In the long history of the British Empire many Englishmen married native women, but the children of these marriages were never accepted as being English. Yet the mere thought that these children, who were labelled as 'half-caste', or 'quarter-caste', should live as the natives did was equally unacceptable. In Australia it became government policy to round these children up, take them from their families, and put them in orphanages to be trained as servants for the whites. The story of three of these children was told in the film 'Rabbit Proof Fence'. The girls in this story did know who their family was, but young children couldn't name their family, and, if later they asked their keepers who their parents were, they were told that their parents were dead or that their parents had given them away.

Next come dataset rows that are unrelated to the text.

{"compound": "tetragonal MnNi6Zn", "space_group": "P4/mmm, #123", "system": "copper substituting for zinc, substituted fraction x = 1/4", "method": "r2SCAN", "average DOS within approximately ±0.4 eV of the Fermi level [states/eV per atom]": 0.737, "electron spin polarization in an energy window around EF [%]": -46.43, "net spin magnetization integrated over the cell [Bohr magnetons]": 27.37, "largest local spin magnetic moment μ_spin [Bohr magnetons]": 3.577}
{"compound": "orthorhombic Y5PtSe4", "space_group": "Fmmm, #69", "method": "PBEsol", "average DOS within approximately ±0.4 eV of the Fermi level [states/eV per atom]": 0.542}
{"compound": "orthorhombic Th2Al2C3", "space_group": "Pnnm, #58", "system": "zirconium substituting for thorium, substituted fraction x = 1/8", "method": "r2SCAN+SOC", "average DOS within approximately ±0.4 eV of the Fermi level [states/eV per atom]": 0.126}
{"compound": "CaPtNiGe2", "space_group": "F222", "method": "HSE06", "average DOS within approximately ±0.4 eV of the Fermi level [states/eV per atom]": 0.446}
{"compound": "orthorhombic Sc6IrAg5", "space_group": "Immm, #71", "system": "neutral iridium antisite on the scandium site (next to 6 Ag, 2 Ir and 6 Sc), 24-site supercell", "method": "PBEsol", "average DOS within approximately ±0.4 eV of the Fermi level [states/eV per atom]": 0.699}
{"compound": "tetragonal Pt4InP", "space_group": "P4/mmm, #123", "system": "neutral phosphorus antisite on the indium site, 24-site supercell", "method": "PBEsol", "average DOS within approximately ±0.4 eV of the Fermi level [states/eV per atom]": 0.335}
{"compound": "orthorhombic Sc5In2Al", "space_group": "Fmmm, #69", "system": "zinc substituting for aluminum, substituted fraction x = 1/4", "method": "HSE03", "average DOS within approximately ±0.4 eV of the Fermi level [states/eV per atom]": 0.861}
{"compound": "NbTa4Mo", "space_group": "P-1", "method": "PBEsol", "average DOS within approximately ±0.4 eV of the Fermi level [states/eV per atom]": 1.050}
{"compound": "BaRu4Sb12", "space_group": "Im-3", "system": "Os substituting for Ru, 1 in 8", "method": "r2SCAN", "average DOS within approximately ±0.4 eV of the Fermi level [states/eV per atom]": 0.649}
{"compound": "V2CrB6", "space_group": "P6/mmm", "method": "PBEsol", "average DOS within approximately ±0.4 eV of the Fermi level [states/eV per atom]": 0.451, "electron spin polarization in an energy window around EF [%]": 11.87, "largest local spin magnetic moment μ_spin [Bohr magnetons]": 0.945}
{"compound": "rhombohedral Mn2Co4AlGe", "space_group": "R-3m, #166", "system": "magnesium substituting for manganese, substituted fraction x = 1/8", "method": "WC", "average DOS within approximately ±0.4 eV of the Fermi level [states/eV per atom]": 0.570, "electron spin polarization in an energy window around EF [%]": 60.75, "net spin magnetization integrated over the cell [Bohr magnetons]": 31.12, "largest local spin magnetic moment μ_spin [Bohr magnetons]": 2.907}
{"compound": "trigonal Ca2Pd6Ge3", "space_group": "P31m, #157", "system": "neutral vacant palladium site (10-fold site), 33-site supercell", "method": "r2SCAN", "average DOS within approximately ±0.4 eV of the Fermi level [states/eV per atom]": 0.462}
r2SCAN+rVV10 gives BaSn₄Bi₂ (C2/m, monoclinic) a lightness (L*) of 87, a CIE a* of 2, a b* (CIELAB color) of 0.00 and a chroma (C*ab) of 2.
r2SCAN gives Ag₅TeO₅ (C2/m, monoclinic) a Re(ε) at 633 nm of 3.4 and an imaginary part of the dielectric constant at a wavelength of 633 nm of 3.8.
r2SCAN gives PtCu₅Zn₄ (C2/m, monoclinic) an enthalpy of formation of -0.2 eV atom⁻¹.
r2SCAN predicts that CaLaInAl (F-43m) has an ε2^inter(0.5 eV) of 7.4, an ε2^inter(0.75 eV) of 16, an ε2^inter(1 eV) of 18, an ε2^inter(1.25 eV) of 24, an ε2^inter(1.5 eV) of 24 and an ε2^inter(2 eV) of 31.
r2SCAN gives Pr₂Co₃Ge₅ (Ibam, orthorhombic) a total magnetic moment without the 4f contribution of 0.91 μB per formula unit, a magnetisation excluding the 4f contribution of 0.062 T and a spin polarization P at EF (%, excl. 4f moments) of -11.
r2SCAN+rVV10 predicts that Ba₂TmPaS₆ (P2₁/c, monoclinic) has an energy offset between the first and second valence bands of 0.00 eV.
r2SCAN+U predicts that CsMnF₄·2H₂O (C2/c, monoclinic) has an electron effective mass m* of 28.00 m0.
r2SCAN gives PrCo12B6 (R-3m) an occupation n_5d per Pr atom of 2.2, a band center ε_5d − EF of occupied Pr states of -2.99 eV, an occupation n_3d per Co atom of 7.8, a band center ε_3d − EF of occupied Co states of -2.30 eV, an occupation n_2p per B atom of 2.7 and a band center ε_2p − EF of occupied B states of -4.33 eV.
r2SCAN gives MgZn₁₄Ga (Amm2, orthorhombic) an average Mg Bader charge of 1.57 e, an average Zn Bader charge of -0.07 e and an average Ga Bader charge of -0.52 e.
r2SCAN predicts that NiCd (Fd-3m, cubic) has an enthalpy of formation of 0.0 eV atom⁻¹.
r2SCAN predicts that Hg3HfSe2F6 (P-3m1) has a dNN(Hf–F) of 2.01 angstrom and a dNN(Hg–Se) of 2.50 angstrom.
r2SCAN gives Rh₇In₃ (C2/m, monoclinic) a ħω_p of 3.31 eV, a Fermi-surface rms average of vF of 2.57 ×10⁵ m/s, an interconnect figure of merit ρλ of 12.8 ×10⁻¹⁶ Ω m², a lowest free-carrier plasma energy of 2.70 eV, a largest principal plasma frequency of 3.79 eV and a ρλ product along the best axis of 10.8 ×10⁻¹⁶ Ω m².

When Ba2IrO6 in Fm-3m (+4.5% biaxial strain in the (110) plane, other dimensions held) is calculated with HISS (remark: doubtful: the cells may be in different spin or electronic states, so their differences needn't come from the stated change), the density of states within about 0.2 eV of the Fermi energy is 0.462 states/eV per atom, the E(ε) − E(0) is 13.81 meV/atom and the half-trace of the in-plane stress tensor (compression negative) is 4.530 GPa. We ran r2SCAN meta-GGA on LaRu2Si in Cmcm (at 16 GPa) and found that its atomic volume is 17.3 A^3/atom. When Y2FeAu in P4/mmm (-1.5% biaxial strain in the (001) plane) is calculated with r2SCAN meta-GGA (remark: doubtful), the atomic volume is 21.6 A^3/atom. When orthorhombic Rh5Sn3 in Cmmm, no. 65 ((001) plane strained biaxially by -3.6%) is calculated with HLE17, the density of states within about 0.2 eV of the Fermi energy is 0.716 states/eV per atom.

Computed values

Q: What does PBE give for a neutral Sn vacancy in SnSi4C5 (R3m) (40-atom cell)?
A: The mean outward NN displacement Δr around the defect is -0.017 angstrom and the largest atomic shift in the host crystal is 0.175 angstrom.

Task: estimate the PBE+D3(BJ) result for a neutral tellurium vacancy defect (Vac_Te) (site 1 of 3) in monoclinic As₂Te₃ (C2/m, No. 12) (30-atom cell).
Answer: mean outward NN displacement Δr around the defect 0.052 angstrom and largest atomic shift in the host crystal 0.105 angstrom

DFT results

Crystal & System & Method & Remark & Formation energy of the final state from the neutral site and gas-phase H₂O [eV] \\
\hline
a regular Si-O bond near the interface of amorphous SiO2 on amorphous InGaZnO4 (model 2) & 0.8 Å into the amorphous SiO2 from interface 2, total charge 0, reaction: Si-O + H2O → Si-OH + H-O & r2SCAN+rVV10 & one path at one site in one model; an end point may not be fully relaxed; the path dips below its end; not checked against measurements & 0.42 \\
normal Al-O bond near the interface of a-Al₂O₃ on a-SiO₂ & 0.6 Å into the amorphous Al2O3 from interface 1, total charge 0, reaction: Al-O + H2O → Al-OH + H-O & RPBE & one path at one site in one model; the bonds that change differ from those named; an end point may not be fully relaxed; the path dips below its end; not checked against measurements & 0.47 \\
normal Zr-O bond near the interface of a-ZrO₂ on a-SiO₂ & 2.1 Å into the amorphous ZrO2 from interface 1, total charge 0, reaction: Zr-O + H2O → Zr-OH + H-O & RPBE & one path at one site in one model; the bonds that change differ from those named; an end point may not be fully relaxed; may include a change elsewhere in the stack; the path dips below its end; not checked against measurements & 1.28 \\
regular Si-O bond near the interface of SiO2 on Si(001) & 0.7 Å into the amorphous SiO2 from interface 1, total charge 0, reaction: among the atoms of Si-O + H2O, a step that breaks O-H and forms Si-O and O-H & r2SCAN & one path at one site in one model; not checked against measurements & 0.94 \\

This government policy of removal was developed in each of the Australian states around the time that the British Government was ordering that every county and borough in Britain should have an Asylum for the Lunatic Poor. In Australia the policy of removal didn't come to an end until the 1970s, which was when the Asylums for the Lunatic Poor, which many of Openmind's readers knew only too well, began to close. Has anyone in successive British governments ever apologised to those who had suffered in these asylums?

 Kevin Rudd's predecessor, John Howard, had adamantly refused to say sorry. He insisted that white Australians had nothing to apologise for. Why should they take responsibility for something their ancestors did? Yet Howard never missed an opportunity to share in the glory of the Australian soldiers at Gallipoli, Tobruk and the Kokoda Track, or of the brave settlers and the 'Aussie battlers' who made Australia great. Surely, if we want to take the credit for what our ancestors did, we should also take the blame.

Sorry Day on February 13 was a day of much ceremony at Parliament House in Canberra and much celebration across the country. Yet, within minutes of the ceremony ending, a radio talk show was inundated with calls from non-indigenous Australians declaring that they didn't want to be included in the Prime Minister's apology. In their way of seeing things, Aboriginal people received huge sums of tax payers' money they didn't deserve. It was a litany of 'It's not fair'. Hadn't they suffered, and no one was apologising to them.

To make an apology we have to recognise that the other person has suffered at our hands. We can be so entranced by our own suffering we can be unaware of anyone else's. If we say, 'I'm sorry you're upset' we are not acknowledging their suffering, but just noting that they're upset about something or other. In our apology we have to specify what we are apologising for, and we have to let the person tell us if we have failed to understand just what the injury was that we inflicted. Our apology must include both the promise to mend our ways and to make whatever recompense we can. A real apology requires a generosity of spirit which, alas, many people lack.